**EXERCISE DETAILS:**
Using the forum thread on cinema history below, what are the answers to these questions?
(a) Films of which three nationalities does the first post describe as the ones its writer once read were the greatest and most influential in the world?
(b) How many pages did "that thread" run to, according to Robert W Peabody III?
(c) Which director is named for Japan in the last post?

**SOURCE TEXT:**
__________________________________________________

MUBI brings you a great new film every day.  Start your 7-day free trial today!
All Topics  »

Which country has the greatest cinema history?

IndyLIV​E

about 2 years ago

I read once that American, French, and Japanese films were the greatest and most influential in the world. There may be some truth in that. Naturally I’m aware that there are many great films and great directors everywhere in the world, but could those three be the most important?

Polaris​DiB

about 2 years ago

Quoíx

about 2 years ago

This just screams “polemic” :).

IndyLIV​E

about 2 years ago

I know that no list should really be taken seriously. And I know that no one can really say which country makes the best movies or who was the greatest director or what the best movie ever made was. I was just curious what opinions people had on the subject.

meg 

about 2 years ago

LOL Polaris

Robert W Peabody III

about 2 years ago

Russia ( USSR)?

Jaspar Lamar Crabb

about 2 years ago

INTERNATIONAL FREAK-OUT ALERT!

ruxlyn

about 2 years ago

Three countries that are powerful and have exerted cultural and economic hegemony over many other countries might be perceived as having the best cinematic traditions, yes, that makes sense.

Robert W Peabody III

about 2 years ago

Hey DiB, that thread went 5 pages and of course there was your contribution:

It was a great idea back when everyone was discussing the lesploitation of Venusian cinema against the militant Martian style, but now that everyone’s going back to their close-minded Terracentric habit of acting like everything good comes from Earth, just because Earth is the only planet dumb enough to invent money but powerful enough with it to force all the other planets to use it, it’s gotten all dull and predictable and the same old countries get mentioned over and over and over again.

Papua New Guinea was fine in its early days before interplanetary trade richened the pockets of the Earthlings, but ever since then they’ve been putting out the same boring Earthling-language films everyone around the solar system is watching.

IndyLIV​E

about 2 years ago

American cinema does have Griffith, Keaton, Ford, Welles, Scorsese, and Tarantino (and technically Chaplin and Hitchcock). And French cinema has Lumiere, Melies, Godard, and Truffaut. Japan has Kurosawa and that’s all they need.

__________________________________________________

**INFORMATION SHOWN:**
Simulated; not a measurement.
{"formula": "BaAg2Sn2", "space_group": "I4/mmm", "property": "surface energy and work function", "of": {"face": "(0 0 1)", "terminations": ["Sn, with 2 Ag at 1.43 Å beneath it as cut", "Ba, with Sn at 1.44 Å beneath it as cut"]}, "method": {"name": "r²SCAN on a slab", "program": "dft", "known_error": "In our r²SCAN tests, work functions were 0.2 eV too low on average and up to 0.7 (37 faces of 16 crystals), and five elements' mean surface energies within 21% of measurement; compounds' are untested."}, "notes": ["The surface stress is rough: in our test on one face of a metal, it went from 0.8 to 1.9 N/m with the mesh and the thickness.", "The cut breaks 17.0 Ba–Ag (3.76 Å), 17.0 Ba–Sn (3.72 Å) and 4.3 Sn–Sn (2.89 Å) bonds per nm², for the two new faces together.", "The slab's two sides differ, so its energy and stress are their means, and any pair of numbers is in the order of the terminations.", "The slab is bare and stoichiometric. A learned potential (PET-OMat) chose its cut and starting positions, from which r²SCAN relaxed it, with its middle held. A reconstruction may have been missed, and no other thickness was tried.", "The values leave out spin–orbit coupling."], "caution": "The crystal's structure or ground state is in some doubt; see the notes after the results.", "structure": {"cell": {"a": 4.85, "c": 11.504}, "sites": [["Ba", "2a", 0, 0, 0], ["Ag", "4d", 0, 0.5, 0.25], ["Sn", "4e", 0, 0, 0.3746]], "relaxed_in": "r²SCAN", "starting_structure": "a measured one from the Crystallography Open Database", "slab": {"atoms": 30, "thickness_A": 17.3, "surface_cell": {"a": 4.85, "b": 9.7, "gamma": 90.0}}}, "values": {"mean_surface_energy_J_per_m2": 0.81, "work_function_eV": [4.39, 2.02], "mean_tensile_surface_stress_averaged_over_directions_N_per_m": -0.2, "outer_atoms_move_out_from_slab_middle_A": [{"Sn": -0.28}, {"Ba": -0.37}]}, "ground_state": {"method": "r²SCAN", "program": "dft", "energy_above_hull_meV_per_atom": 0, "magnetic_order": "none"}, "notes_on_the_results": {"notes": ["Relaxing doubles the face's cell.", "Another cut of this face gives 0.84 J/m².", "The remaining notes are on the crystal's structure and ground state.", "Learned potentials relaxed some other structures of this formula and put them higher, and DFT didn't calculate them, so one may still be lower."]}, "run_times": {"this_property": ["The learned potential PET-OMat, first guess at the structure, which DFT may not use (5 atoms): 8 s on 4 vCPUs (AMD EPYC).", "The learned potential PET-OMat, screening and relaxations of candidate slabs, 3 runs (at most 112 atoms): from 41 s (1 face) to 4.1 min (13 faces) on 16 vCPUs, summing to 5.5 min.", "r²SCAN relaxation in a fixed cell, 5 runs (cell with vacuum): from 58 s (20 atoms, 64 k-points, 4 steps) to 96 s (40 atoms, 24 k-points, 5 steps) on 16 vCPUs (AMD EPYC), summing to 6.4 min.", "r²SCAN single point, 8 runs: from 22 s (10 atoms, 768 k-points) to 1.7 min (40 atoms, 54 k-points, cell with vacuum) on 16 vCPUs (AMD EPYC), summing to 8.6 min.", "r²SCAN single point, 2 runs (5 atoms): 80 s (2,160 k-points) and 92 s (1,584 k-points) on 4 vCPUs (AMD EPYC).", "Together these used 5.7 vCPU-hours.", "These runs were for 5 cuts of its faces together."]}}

__________________________________________________

**PROBLEM SOLUTION:**
(a) American, French, and Japanese
(b) 5 pages
(c) Kurosawa